The general idea seems to be that legacy characters like U+00B4 were
duplicated as modifier letters because ISO 8859 is ambiguous about their
role as spacing vs. nonspacing. However, it seems to me that ISO 8859 says,
somewhat obscurely but clearly, that all characters in it are spacing. On
the other hand, in implementations, U+00B4 has often been used as a
nonspacing diacritic mark. Moreover, it has often been used as a poor man’s
right single quotation mark, e.g. as in `foobar´, meant to represent ‘foobar’.

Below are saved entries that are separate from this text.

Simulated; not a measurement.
{"formula": "SrLaMnO4", "space_group": "Cmcm", "property": "orbital make-up of the electronic states", "method": {"name": "r²SCAN+U (U = 1.7 eV on Mn), with Löwdin's projections of the states", "program": "our DFT code", "known_error": "In our tests on eleven compounds of Cr to Ni, VASP's U, which acts on other orbitals than our DFT code's, gave the d states 1 to 9 points more of the valence edge, in one made the lowest empty state another band's, and moved the d states' centre up by up to 0.4 eV and the anion's p down by up to 0.6 in the five where those were compared, while another choice of orbitals often changes a share by 10 to 60% of itself."}, "notes": ["Our DFT code projects the states on free atoms' orbitals, made orthogonal by Löwdin's method, and our own script averages over energy, so counts and shares are approximate.", "A shell's centre is the mean energy of the middle 80% of its filled states, over all its element's atoms, and its marks are the means around their 10% and 90% points. Its count includes its share of the bonds, so a formally empty shell has one too.", "What a shell has below the lowest energy that is counted, as in the 2s bands of N, O and F, is left out, so its count can be short.", "Energies are from the Fermi level, and states are counted down to −12 eV. A shell may have gaps between its marks, so its centre is a mean and needn't be a level. Weight in a distant band can pull a mark far out, and the centre too.", "The U lowers the filled states of the shell that it acts on and raises the empty ones, so these figures depend on its size.", "Densities of states are of both spins, and are converged to about 5%, except beside narrow peaks and in dips. Those at the Fermi level are averaged over about 0.1 eV, so beside a steep edge they take in its tail.", "The rest of the states lies in shells that aren't named, such as most elements' outer s, or in no orbital, as between the atoms. Most metals' empty p shells aren't projected on, so their neighbours' counts and shares take in part of that weight.", "The empty d shell of Sr is projected on for the shares, and not for the counts.", "The d shells of Sr and La are wide enough to take in part of the neighbours' states, so their weight in the filled states and at the Fermi level can be too high.", "The f shell of La is empty in the free atom, so its count is mixed in from other states, and its weight in the filled states and at the Fermi level depends much on the projection.", "The remaining notes are on the crystal's structure and ground state.", "r²SCAN+U can choose the wrong magnetic order, or give one to a crystal that really has none."], "caution": "The crystal's structure or ground state is in some doubt; see the notes after the results.", "structure": {"cell": {"a": 5.419, "b": 12.848, "c": 5.433}, "sites": [["Sr", "4c", 0, 0.1055, 0.25], ["La", "4c", 0, 0.3909, 0.25], ["Mn", "4c", 0, 0.7534, 0.25], ["O", "4c", 0, 0.5732, 0.25], ["O", "4c", 0, 0.9154, 0.25], ["O", "8d", 0.25, 0.25, 0]], "relaxed_in": "r²SCAN+U (U = 1.7 eV on Mn)", "starting_structure": "a calculated one from the Alexandria database"}, "values": {"filled_shells": {"La 5d": {"electrons_per_atom": 1.2, "centre_eV": -3.98, "lower_mark_eV": -5.8, "upper_mark_eV": -2.7}, "La 4f": {"electrons_per_atom": 0.2, "centre_eV": -3.15, "lower_mark_eV": -5.1, "upper_mark_eV": -2.2}, "Mn 3d": {"electrons_per_atom": 4.9, "centre_eV": -4.34, "lower_mark_eV": -6.5, "upper_mark_eV": -1.4}, "O 2p": {"electrons_per_atom": 5.0, "centre_eV": -3.66, "lower_mark_eV": -6.0, "upper_mark_eV": -2.2}}, "states_at_the_fermi_level_per_eV_per_atom": 0.14, "mean_states_per_eV_per_atom_in_ranges_from_the_fermi_level": {"−1.5 to 0 eV": 0.095, "−0.3 to 0 eV": 0.12, "0 to 0.3 eV": 0.092, "0 to 1.5 eV": 0.061}, "shares_at_the_fermi_level_percent": {"O 2p": 48, "Mn 3d": 43, "La 5d": 2, "Sr 4d": 1, "La 4f": 1, "the rest": 6}, "states_at_the_fermi_level_per_eV_per_atom_of_its_element": {"Sr 4d": 0.012, "La 5d": 0.015, "La 4f": 0.007, "Mn 3d": 0.42, "O 2p": 0.12}}, "ground_state": {"method": "r²SCAN+U", "program": "our DFT code", "energy_above_hull_meV_per_atom": 9, "magnetic_order": "ferromagnetic", "kind_of_order_is_decided_in_this_method": false}, "notes_on_the_results": {"notes": ["Within 1.5 eV of the Fermi level the density of states, per eV and atom and averaged over about 0.1 eV, is highest (0.14) at the Fermi level. It stays above half of that from −1.23 to +0.18 eV. Unaveraged, it is under 0.002, as in a gap or a very light band, from about −1.68 to −1.48 eV.", "The remaining notes are on the crystal's structure and ground state.", "The crystal lies 9 meV per atom above another structure of this formula, one from our own calculations in space group Cmmm.", "The magnetic order is undecided, since the lowest states are too close to rank with confidence.", "The electrons with a U may settle in several states, and this is the lowest that a search found in this cell.", "The crystal comes out as a metal with its U, which suits insulators: a U favours moments, and an order of charges or orbitals that would open a gap can be missed."]}, "run_times": {"this_property": ["Our DFT code, r²SCAN+U single point with density of states, 2 runs (14 atoms, 7×7×7 k-mesh, 2,028-point k-mesh for the density of states, spin-polarised): 41 s to 1.8 min each on 16 vCPUs.", "Of these, the runs added for the analysis of the shells (methods run: r²SCAN+U) used 28 vCPU-minutes.", "Of these, the runs added for the analysis of the Fermi level (methods run: r²SCAN+U) used 11 vCPU-minutes.", "A calculation may also rest on runs that weren't added for it."]}}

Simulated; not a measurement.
{"formula": "HfO2", "space_group": "P4_2/mnm", "property": "point defect", "of": {"defect": "Al on Hf's site"}, "method": {"name": "DD-RSH-CAM supercell at one k-point, with the atoms held where r²SCAN left them after a search in PBEsol, and corrected for its size", "program": "VASP 6.6.1, with our DFT code for the band gap and the permittivities, and pydefect 0.10.1 for the correction", "known_error": "Four deep acceptors' levels were 0.4 to 1.2 eV deeper than measured."}, "notes": ["Charges from +3 to −1 were calculated, in a supercell of 72 atoms whose images lie 9.7 Å apart. There, at one mean-value k-point, away from Γ, VASP relaxed 15 defect structures with PBEsol, and then, with r²SCAN, the best at each charge that the defect held. A relaxation stops, often at its first step in the second functional, once it is predicted to gain under 4 meV more in the first or 8 meV in the second, and that gain is counted. One that runs out of steps may have up to 50 meV left. The size correction (after Kumagai and Oba) uses a static permittivity of 25 to 29 by axis.", "VASP then ran DD-RSH-CAM on four of the defect's structures and on the perfect cell, with the atoms held. Those are the states that were stable in r²SCAN or might become so, and the hybrid hasn't tested any other charge. The valence-band top is the perfect cell's highest level, moved by r²SCAN's step from its k-point to the true top, and the gap of 6.9 eV is DD-RSH-CAM's by our DFT code. These values leave out spin–orbit coupling, which hardly changes the ground state's gap. DD-RSH-CAM's share of exact exchange falls from 100% at short range to 23% at long range, which is the inverse of the crystal's electronic permittivity, and is half way between at 0.3 Å. Where a band edge is made of d levels whose shell isn't full, DD-RSH-CAM's gap can be far too wide: by 1 to 3 eV in the monoxides from MnO to NiO (Liu et al., 2020, J. Phys.: Condens. Matter 32, 015502). In our tests it is 0.7 eV too wide in TiO₂, whose shell is empty, and in LiCoO₂, whose cobalt has no moment, it is 6.5 eV where HSE06 gives 4.2.", "This Al has no valence electron left to give once the defect's charge is −1, so at +1 the further holes are on the host's atoms. Only the nearest neighbours are listed, so longer bonds may be left out.", "The remaining notes are on the crystal's structure and ground state.", "The gap in r²SCAN is typically 20 to 30% too narrow, by our tests."], "caution": "Some of these results are doubtful; see the notes after them.", "structure": {"cell": {"a": 4.838, "c": 3.22}, "sites": [["Hf", "2a", 0, 0, 0], ["O", "4f", 0.3051, 0.3051, 0]], "relaxed_in": "r²SCAN", "starting_structure": "a calculated one from the Materials Project"}, "values": {"host_band_gap_eV": 6.86, "stable_charges": [1, 0, -1], "further_charges_may_be_stable": true, "transition_levels": [{"charges": "+1/0", "above_valence_band_eV": 1.24, "below_conduction_band_eV": 5.62}, {"charges": "0/-1", "above_valence_band_eV": 1.68, "below_conduction_band_eV": 5.18}]}, "ground_state": {"method": "r²SCAN", "program": "our DFT code", "energy_above_hull_meV_per_atom": 41, "magnetic_order": "none"}, "notes_on_the_results": {"notes": ["As the Fermi level rises through the gap, the defect's charge goes from +1 to 0, then −1. (+1/0) lies 1.24 eV above the valence-band top and 5.62 eV below the conduction-band bottom. (0/−1) lies 1.68 eV above the valence-band top and 5.18 eV below the conduction-band bottom.", "Counting from the valence-band top, the study from r²SCAN's energies, in HSE06's gap of 5.6 eV, has (0/−1) at 0.92 eV. That puts (0/−1) 4.72 eV below HSE06's conduction-band bottom. That study's energy at a charge of 0 isn't plain r²SCAN's, whose self-interaction tends to spread a carrier. The trapped hole's energy is taken from its orbital, as calculated in the same structure without that carrier.", "At a charge of −1, it has 6 O at 2.00 to 2.03 Å, where Hf had 6 O at 2.09 Å. At a charge of 0, with one unpaired electron and 83% of the atoms' spin on one O, it has 6 O at 1.91 to 2.04 Å, where Hf had 6 O at 2.09 Å. At a charge of +1, it has 6 O at 1.84 to 2.04 Å, where Hf had 6 O at 2.09 Å, and lies 0.3 Å off the site, and one O atom has moved 1.0 Å off its site, and two O have formed a bond of 1.53 Å.", "At a charge of +1, DD-RSH-CAM leaves a force of 1.5 eV/Å, net of any in the perfect cell, on an atom, so that state might gain up to some tenths of an eV by relaxing. With self-interaction taken out, the study in r²SCAN traps a hole 0.92 eV from the valence-band top, at a charge of 0. Methods can differ by half an eV or more on such a carrier, even on one structure.", "No starting structure put a second hole into the first one's distortion, so a state with two may lie lower than any here, which would deepen its level or add one.", "In the study in r²SCAN, the last hole at a charge of +1 is bound hardly more deeply, if at all, than one that traps itself in the perfect crystal, which gains 0.31 eV with its self-interaction avoided. So it may belong or pass to the host, and that charge may not be stable.", "The remaining notes are on the crystal's structure and ground state.", "The crystal lies 41 meV per atom above another structure of this formula, a measured one (COD 1528988) in space group P2_1/c."]}, "run_times": {"this_property": ["Our DFT code, r²SCAN DFPT permittivity and Born charges with their ground state (6 atoms, 175 k-points, further k-points of its own for the field's response): 14 s on 4 vCPUs (Intel Xeon).", "Our DFT code, RPA@r²SCAN dielectric matrix at one q-point with its ground state (6 atoms, 8 k-points, 677 empty bands, 150 eV screening cutoff): 10 s on 4 vCPUs (Intel Xeon).", "Our DFT code, DD-RSH-CAM single point (6 atoms, 64 k-points): 13 s on 16 vCPUs (Intel Xeon).", "Our DFT code, DD-RSH-CAM's screened stand-in single point with band energies (6 atoms, 64 k-points, bands at 1 k-point): 16 s on 16 vCPUs (Intel Xeon).", "Our DFT code, r²SCAN single point (6 atoms, 175 k-points): 6 s on 4 vCPUs (Intel Xeon).", "Our DFT code, HSE06 single point with band energies (6 atoms, 64 k-points, bands at 1 k-point): 12 s on 16 vCPUs (Intel Xeon).", "Our DFT code, r²SCAN single point with band energies (6 atoms, 250 k-points, bands at 4 k-points): 4 s on 4 vCPUs (Intel Xeon).", "Our DFT code, r²SCAN DFPT Γ-point phonons, permittivity and Born charges with their ground state (6 atoms, 175 k-points, further k-points of its own for the field's response): 26 s on 4 vCPUs (Intel Xeon).", "pydefect, finite-size charge corrections, 22 runs: 2 to 3 s each on 4 vCPUs (AMD EPYC), summing to 49 s.", "Its runs, timed or not, include those on the perfect crystal, and the semilocal search for the defect's structures."]}}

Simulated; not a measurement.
{"formula": "BaUO4", "space_group": "Pbcm", "property": "surface energy and band edges", "of": {"face": "(0 0 1)", "terminations": ["O, with UO at 0.57 Å beneath it as cut", "BaO, with O at 1.49 Å beneath it as cut"]}, "method": {"name": "r²SCAN on a slab, with HSE06 for the band edges that are marked so", "program": "dft", "known_error": "In our tests on ten faces, ionisation energies were on average 0.4 eV off in HSE06 and 0.8 in r²SCAN, and up to 1.1 and 1.7 too low (MgO), and seven faces' affinities 0.3 and 0.4 eV off on average, and up to 0.9 and 1.2; the surface energy is untested."}, "notes": ["The band edges are the crystal's own, and leave out the face's states in the gap, which either side may hold.", "The cut breaks 16.9 Ba–O (2.72 to 3.10 Å) and 4.2 U–O (2.19 Å) bonds per nm², for the two new faces together.", "The slab's two sides differ, so its energy and stress are their means, and any pair of numbers is in the order of the terminations.", "The slab is bare and stoichiometric. A learned potential (PET-OMat) chose its cut and starting positions, from which r²SCAN relaxed it, with its middle held. A reconstruction may have been missed.", "The remaining notes are on the crystal's structure and ground state.", "Where empty 5f levels set the gap, that in r²SCAN can be far narrower than a hybrid functional's, and we haven't tested it against measurement.", "With spin–orbit coupling a gap in r²SCAN is usually too narrow, so it needn't be nearer the real one than the gap without."], "values": {"mean_surface_energy_J_per_m2": 0.9, "ionisation_energy_eV": [5.68, 4.31], "electron_affinity_eV": [3.3, 1.94], "ionisation_energy_hse06_eV": [6.41, 5.16], "electron_affinity_hse06_eV": [2.37, 1.12], "filled_surface_states_above_valence_top_eV": 0.15, "mean_tensile_surface_stress_averaged_over_directions_N_per_m": -0.3, "outer_atoms_move_out_from_slab_middle_A": [{"O": 0.03}, {"Ba": -0.36, "O": -0.22}]}, "structure": {"cell": {"a": 5.795, "b": 8.146, "c": 8.249}, "sites": [["Ba", "4d", 0.4798, 0.1963, 0.25], ["U", "4a", 0, 0, 0], ["O", "4c", 0.1497, 0.25, 0], ["O", "4d", 0.1205, 0.527, 0.25], ["O", "8e", 0.2944, 0.5756, 0.5697]], "relaxed_in": "r²SCAN", "starting_structure": "a calculated one from the Materials Project", "slab": {"atoms": 72, "thickness_A": 24.7, "surface_cell": {"a": 5.79, "b": 8.15, "gamma": 90.0}}}, "ground_state": {"method": "r²SCAN", "program": "dft", "energy_above_hull_meV_per_atom": 0, "magnetic_order": "none"}, "notes_on_the_results": {"notes": ["The band edges in HSE06 rest on its gap for the crystal, of 4.04 eV. Spin–orbit coupling, which is left out, may narrow this gap, as it does those of UO₃'s forms by 0.4 to 1.0 eV (Wei et al., 2025). Without it, HSE06's gaps for four of those are 0.3 to 1.3 eV wider than the measured ones.", "The values leave out spin–orbit coupling, which takes the crystal's gap from 2.37 to 1.87 eV, and can move both band edges.", "Another cut of this face gives 0.96 J/m²."]}, "run_times": {"this_property": ["The learned potential PET-OMat, first guess at the structure, which DFT may not use (24 atoms): 8 s on 4 vCPUs (Intel Xeon).", "The learned potential PET-OMat, screening and relaxations of candidate slabs, 3 runs (at most 128 atoms): from 2.1 min (1 face) to 11 min (13 faces) on 16 vCPUs, summing to 15 min.", "r²SCAN relaxation in a fixed cell, 10 runs (cell with vacuum): from 31 s (48 atoms, 6 k-points, 6 steps) to 2.9 min (144 atoms, 4 k-points, 8 steps) on 16 vCPUs (AMD EPYC), summing to 10 min.", "r²SCAN single point, 16 runs (cell with vacuum): from 19 s (48 atoms, 6 k-points) to 2.4 min (144 atoms, 6 k-points) on 16 vCPUs (AMD EPYC), summing to 13 min.", "r²SCAN single point, 4 runs: from 20 s (24 atoms, 36 k-points) to 51 s (48 atoms, 6 k-points, cell with vacuum) on 4 vCPUs (AMD EPYC), summing to 1.9 min.", "r²SCAN single point with band energies, 5 runs (cell with vacuum): from 93 s (72 atoms, 12 k-points, bands at 22 k-points) to 5.1 min (144 atoms, 6 k-points, bands at 14 k-points) on 16 vCPUs (AMD EPYC), summing to 13 min.", "r²SCAN single point with band energies, 2 runs (24 atoms, bands at 1 k-point): 17 s (24 k-points) and 19 s (36 k-points) on 4 vCPUs (AMD EPYC).", "HSE06 single point with band energies (24 atoms, 36 k-points, bands at 1 k-point): 2.9 min on 16 vCPUs (AMD EPYC).", "HSE06 single point (96 atoms, 2 k-points, cell with vacuum): 69 min on 32 vCPUs (AMD EPYC).", "HSE06 single point, 4 runs (48 atoms, 6 k-points, cell with vacuum): 15 to 22 min each on 16 vCPUs (AMD EPYC), summing to 70 min.", "Together these used 70 vCPU-hours.", "These runs were for 5 cuts of its faces together."]}}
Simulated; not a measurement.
{"formula": "Y3Ag3SbS8", "space_group": "R-3m", "property": "Mössbauer parameters", "of": {"nucleus": "121Sb"}, "method": {"name": "r²SCAN", "program": "dft", "known_error": "In our tests its isomer shifts missed 16 measured ones by 0.5 mm/s on average, and its quadrupole couplings missed 83 measured ones of various elements, three of them Sb's, by 10% in the median."}, "notes": ["The parameters are for atoms at rest. Velocities are for the γ ray of 37.13 keV. The coupling is eQVzz, for the ground level's tabulated quadrupole moment Q of −543 mb (Stone, IAEA, INDC(NDS)-0833, 2021).", "The isomer shift is against InSb, from the density at the nucleus by a straight line that is fitted to the measured shifts of 16 sites. In our tests that line put InSb itself at +0.47 mm/s, and not at zero. How well it ranks similar crystals hasn't been tested.", "Spin–orbit coupling is left out, which can move the gradients at and beside Sb. In our tests it moved some heavy elements' by next to nothing, and Bi's in Bi₂Se₃ by over half."], "values": {"sites": {"Sb": {"isomer_shift_mm_per_s": -3.52, "quadrupole_coupling_mm_per_s": 1.31, "Vzz_1e21_V_per_m2": -2.99, "asymmetry": 0, "Vzz_axis": "along c"}}}, "structure": {"cell": {"a": 7.927, "c": 18.736}, "sites": [["Ag", "9d", 0.5, 0, 0.5], ["Y", "9e", 0.5, 0, 0], ["Sb", "3a", 0, 0, 0], ["S", "6c", 0, 0, 0.2542], ["S", "18h", 0.1596, 0.8404, 0.0782]], "relaxed_in": "r²SCAN", "starting_structure": "a calculated one from the Alexandria database"}, "ground_state": {"method": "r²SCAN", "program": "dft", "energy_above_hull_meV_per_atom": 56, "magnetic_order": "none"}, "notes_on_the_results": {"notes": ["By Löwdin's projections, Sb's valence shell holds 1.69 s and 2.33 p electrons, of which the p orbital along the axis of Vzz holds 0.79 electrons, and the two across it 0.77 each on average. These counts move charge from anions to cations, so they compare only between sites with like neighbours, and to about 0.03 electron. In our tests an imbalance of under 0.2 electron followed the gradient poorly. In a few test crystals an s electron was worth about −19 mm/s of shift, and a p electron +1.", "The remaining notes are on the crystal's structure and ground state.", "The ground state's Fermi level lies about 0.3 eV below a gap of about 1.8 eV, with 1 hole between them for every 15 atoms."]}, "run_times": {"this_property": ["r²SCAN single point with electric field gradients, 2 runs (15 atoms): 10 s (7×7×7 k-mesh) and 14 s (676 k-points) on 16 vCPUs (AMD EPYC).", "r²SCAN single point (15 atoms, 7×7×7 k-mesh): 13 s on 16 vCPUs (AMD EPYC).", "Together these used 9.9 vCPU-minutes."]}}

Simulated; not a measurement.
{"formula": "Y2GeS5", "space_group": "P2_1/c", "property": "spin–orbit splittings at the band edges", "method": {"name": "r²SCAN with spin–orbit coupling", "program": "dft", "known_error": "In our tests on 11 semiconductors with no atom heavier than tellurium, r²SCAN's split-off energies were typically 5% under the measured ones (in Carrier and Wei, arXiv:cond-mat/0403409), while its gaps are usually too narrow, and its spin splittings have had only one test against measurement (Sakano et al., arXiv:1205.3005)."}, "notes": ["The bands, and so the gap, were made self-consistent with spin–orbit coupling, with no atom moved.", "The crystal has an inversion, which with time reversal keeps every level twofold, so no band's spins are split.", "Coordinates of k are in the reciprocal axes of the conventional cell.", "The remaining notes are on the crystal's structure and ground state.", "The gap in r²SCAN is typically 20 to 30% too narrow, by our tests."], "values": {"r²SCAN_gap_without_the_coupling_eV": 2.28, "r²SCAN_gap_with_the_coupling_eV": 2.27, "valence_top_at": "Γ", "conduction_bottom_at": "zone-boundary point k = (0.5, 0, 0)", "valence_spin_splitting_meV": 0, "valence_spin_splitting_coefficient_α_eV_Å": 0, "conduction_spin_splitting_meV": 0, "conduction_spin_splitting_coefficient_α_eV_Å": 0}, "structure": {"cell": {"a": 7.361, "b": 12.427, "c": 7.683, "beta": 101.62}, "sites": [["Y", "4e", 0.1547, 0.171, 0.1404], ["Y", "4e", 0.2373, 0.5906, 0.039], ["Ge", "4e", 0.345, 0.6154, 0.5883], ["S", "4e", 0.1345, 0.1192, 0.5055], ["S", "4e", 0.1354, 0.7106, 0.6985], ["S", "4e", 0.162, 0.528, 0.3717], ["S", "4e", 0.4161, 0.0137, 0.2845], ["S", "4e", 0.4465, 0.2337, 0.9525]], "relaxed_in": "r²SCAN", "starting_structure": "a guess, made by putting other elements into another crystal's structure, and relaxing or resizing it with learned potentials"}, "ground_state": {"method": "r²SCAN", "program": "dft", "energy_above_hull_meV_per_atom": 45, "magnetic_order": "none"}, "notes_on_the_results": {"notes": ["Without the coupling, neither edge is a threefold level that lies clear of the other bands, so no split-off energy is given."]}, "run_times": {"this_property": ["r²SCAN+SOC single point with band energies (32 atoms, 12 k-points, with a search for the band edges over many further k-points): 36 s on 16 vCPUs (AMD EPYC)."]}}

U+02CA is meant to be unambiguous as regards to its general nature as a
letter (character used in words), though its specific meaning (e.g., as a
tone mark when writing a tone language in Latin letters) has not been fixed.
If you consider using U+02CA, note that not even fairly modern programs
should be expected to treat it as a letter (e.g., so that double-clicking on
a word containing it would select the entire word, instead of stopping at
U+02CA). Such treatment is suggested, but not required, by the standard.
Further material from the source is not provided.